◆ **Task directions**
In the forum thread on the lockfree::fifo review, what kind of algorithm does Chris M. Thomasson say he is currently experimenting with? Answer in a few words, please.

◆ **Passage shown**
Re: [boost] [lockfree::fifo] Review

20 Jan 2010

      "Helge Bahmann" <hcb@chaoticmind.net> wrote in message 
news:alpine.DEB.1.10.1001191553030.25332@m65s28.vlinux.de...
...
On Mon, 18 Jan 2010, Chris M. Thomasson wrote:
...
"Helge Bahmann" <hcb@chaoticmind.net> wrote in message 
news:201001181953.33044.hcb@chaoticmind.net...
...
Am Saturday 16 January 2010 03:15:44 schrieb Chris M. Thomasson:
...
FWIW Helge, here is a new proxy garbage collector algorithm of mine 
that I
am currently experimenting with:
http://groups.google.com/group/comp.programming.threads/browse_frm/thread/a
53f24de178b419f
interesting concept, but AFAICT it shares two undesirable properties 
with my
implementation: Reclamation can be delayed indefinitely if
- one thread is "stuck" within the critical section (e.g. scheduled 
away)

◆ **Information given**
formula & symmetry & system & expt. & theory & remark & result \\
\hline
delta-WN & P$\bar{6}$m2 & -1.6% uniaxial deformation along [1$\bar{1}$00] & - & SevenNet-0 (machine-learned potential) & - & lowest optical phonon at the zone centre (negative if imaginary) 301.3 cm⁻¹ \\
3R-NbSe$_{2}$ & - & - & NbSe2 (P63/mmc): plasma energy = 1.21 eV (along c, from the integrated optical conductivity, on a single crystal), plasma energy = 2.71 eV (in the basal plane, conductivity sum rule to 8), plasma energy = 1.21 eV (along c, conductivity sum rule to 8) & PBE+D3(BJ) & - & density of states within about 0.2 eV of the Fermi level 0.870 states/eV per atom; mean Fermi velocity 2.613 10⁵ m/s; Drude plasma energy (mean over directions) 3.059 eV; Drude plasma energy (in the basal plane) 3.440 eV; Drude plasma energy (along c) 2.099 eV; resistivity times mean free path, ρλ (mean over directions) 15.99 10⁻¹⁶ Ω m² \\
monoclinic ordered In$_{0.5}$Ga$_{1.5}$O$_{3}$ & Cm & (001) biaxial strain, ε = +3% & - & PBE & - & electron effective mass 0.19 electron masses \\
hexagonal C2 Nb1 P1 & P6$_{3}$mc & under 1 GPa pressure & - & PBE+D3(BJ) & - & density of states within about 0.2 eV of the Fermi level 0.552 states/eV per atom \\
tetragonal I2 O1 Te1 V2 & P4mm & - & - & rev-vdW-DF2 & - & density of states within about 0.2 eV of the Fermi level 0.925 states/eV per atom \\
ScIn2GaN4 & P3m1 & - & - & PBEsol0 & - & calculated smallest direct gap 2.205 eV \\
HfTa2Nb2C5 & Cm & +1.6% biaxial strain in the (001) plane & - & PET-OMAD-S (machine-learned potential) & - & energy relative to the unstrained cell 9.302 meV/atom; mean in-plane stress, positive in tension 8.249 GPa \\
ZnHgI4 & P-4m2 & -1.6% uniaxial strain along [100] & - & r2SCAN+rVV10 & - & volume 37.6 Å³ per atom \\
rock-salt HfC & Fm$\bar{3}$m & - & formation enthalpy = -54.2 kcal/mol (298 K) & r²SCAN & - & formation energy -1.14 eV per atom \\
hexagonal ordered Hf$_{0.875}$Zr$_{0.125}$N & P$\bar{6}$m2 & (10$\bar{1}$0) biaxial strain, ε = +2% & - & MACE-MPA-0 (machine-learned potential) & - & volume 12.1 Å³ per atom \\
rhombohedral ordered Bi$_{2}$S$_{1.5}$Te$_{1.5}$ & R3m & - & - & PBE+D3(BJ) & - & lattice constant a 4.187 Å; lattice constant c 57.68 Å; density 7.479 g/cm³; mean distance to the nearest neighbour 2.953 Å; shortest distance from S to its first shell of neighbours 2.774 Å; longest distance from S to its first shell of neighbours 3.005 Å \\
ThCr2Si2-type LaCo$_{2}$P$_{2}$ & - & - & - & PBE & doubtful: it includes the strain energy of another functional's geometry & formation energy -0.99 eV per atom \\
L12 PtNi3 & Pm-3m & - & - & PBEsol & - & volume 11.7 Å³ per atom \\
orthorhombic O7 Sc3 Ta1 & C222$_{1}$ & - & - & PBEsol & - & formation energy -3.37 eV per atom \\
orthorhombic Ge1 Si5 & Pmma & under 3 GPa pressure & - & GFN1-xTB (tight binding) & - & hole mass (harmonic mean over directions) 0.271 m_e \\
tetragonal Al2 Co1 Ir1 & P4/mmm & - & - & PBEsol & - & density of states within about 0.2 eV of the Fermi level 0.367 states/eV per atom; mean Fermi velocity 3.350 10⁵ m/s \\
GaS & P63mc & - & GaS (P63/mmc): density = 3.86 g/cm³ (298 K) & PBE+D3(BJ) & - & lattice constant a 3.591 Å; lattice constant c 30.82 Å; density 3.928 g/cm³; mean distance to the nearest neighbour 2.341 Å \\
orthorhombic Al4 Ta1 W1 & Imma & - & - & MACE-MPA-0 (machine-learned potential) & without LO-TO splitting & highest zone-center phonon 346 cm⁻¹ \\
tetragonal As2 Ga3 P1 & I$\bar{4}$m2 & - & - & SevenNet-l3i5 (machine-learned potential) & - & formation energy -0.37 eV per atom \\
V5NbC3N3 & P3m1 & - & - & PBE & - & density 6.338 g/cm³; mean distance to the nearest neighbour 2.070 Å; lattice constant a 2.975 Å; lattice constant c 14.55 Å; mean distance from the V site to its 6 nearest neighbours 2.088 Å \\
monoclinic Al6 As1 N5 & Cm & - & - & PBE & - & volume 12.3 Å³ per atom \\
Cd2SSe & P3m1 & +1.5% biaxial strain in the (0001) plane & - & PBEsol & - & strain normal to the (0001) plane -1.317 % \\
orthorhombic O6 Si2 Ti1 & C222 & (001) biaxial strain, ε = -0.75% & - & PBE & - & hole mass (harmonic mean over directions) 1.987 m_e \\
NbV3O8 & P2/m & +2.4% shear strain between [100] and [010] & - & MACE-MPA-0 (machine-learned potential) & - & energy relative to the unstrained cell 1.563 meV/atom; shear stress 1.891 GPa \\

◆ **Your solution**
A new proxy garbage collector algorithm